Of course the 20th century saw coal usurped as the "fuel de jour" by oil-based products.
Heavy and light distillates of crude oil delivered more energy per cubic measure, the convenience of a liquid and the ability to power the promising new internal combustion engine.
Without the shift to oil-based fuels we wouldn't have aircraft or seen the massive growth in cars and trucks as effective transport vehicles.
Petrol, diesel, kerosene and other oil-based fuels revolutionised the world again and created unheard of levels of personal freedoms and readily available energy. In the face of this, coal was pushed onto the back-burner and began to fall from favour.
As the board of Solid Energy know, by the second decade of the 21st century, coal was decidedly out of fashion.
As the world looks for ever-cleaner and more sustainable energy sources, coal has too many black-marks against it to compete.
Or does it?
Well believe it or not, coal is beginning to enjoy a renaissance and the reasons for that are perhaps not what you'd expect.
In the USA, significant amounts (39% as of 2014) of their electricity generation is based on coal as a fuel -- this is more than twice the amount generated by nuclear sources.
The imminent growth of electric vehicles (EVs) looks set to see a significant growth in demand for electrical energy and that will mean the burning of even more coal.

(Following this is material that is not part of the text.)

Computed values

[GGA-PBE] TiIrSi2 (space group P21/m, #11), uniaxial strain ε = +1.5% along [001]: density of states within about 0.2 eV of the Fermi level = 0.563 states/eV per atom
[GGA-PBE] ScMn4Ga4Al4 (space group I4/mmm, #139): largest spin moment on one atom = 1.970 μB
[r2SCAN+rVV10] maricite NaMnPO4 (space group Pnma), -1.5% biaxial strain in the (100) plane (remark: not the ground state): largest spin moment on one atom = 4.202 μB
[GGA-PBEsol] MnFePd3Co3 (space group P2/m, #10), (010) biaxial strain, ε = +4.5%: lattice constant a = 5.463 Å, lattice constant b = 3.453 Å, lattice constant c = 5.487 Å, density = 9.738 g/cm³, mean distance to the nearest neighbour = 2.563 Å, shortest distance from Fe to its first shell of neighbours = 2.570 Å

How ironic is it that the cleanest form of transport will create a surge in consumption of coal, a fuel widely criticised for its environmental impact and lack of sustainability.
Although like most countries, the USA has poured a lot of money into the creation of renewable energy resources, these still constitute just 7% of the total generation capacity in that country and it's unlikely this number will rise significantly in the near future.
It would appear therefore, that EVs could be a real boon to the coal industry -- hiking demand -- especially if the miners are driving to work in Teslas or other EVs.
One can't help but wonder therefore, whether we ought to slow down the roll-out of EVs, at least in countries such as the USA where electricity generation is such a "dirty" affair.
Of course here in NZ we should be rolling out EVs as quickly as we can, given that a very healthy 70% of our electricity supply comes from renewable sources.
With politicians debating the future of global warming in France right now, I certainly hope they're paying attention to the effect that apparently "green" transport choices may actually have on their total CO2 emissions. I wonder how many of those present actually realise that EVs may not be a silver bullet in all countries -- it really will depend on where their electricity comes from.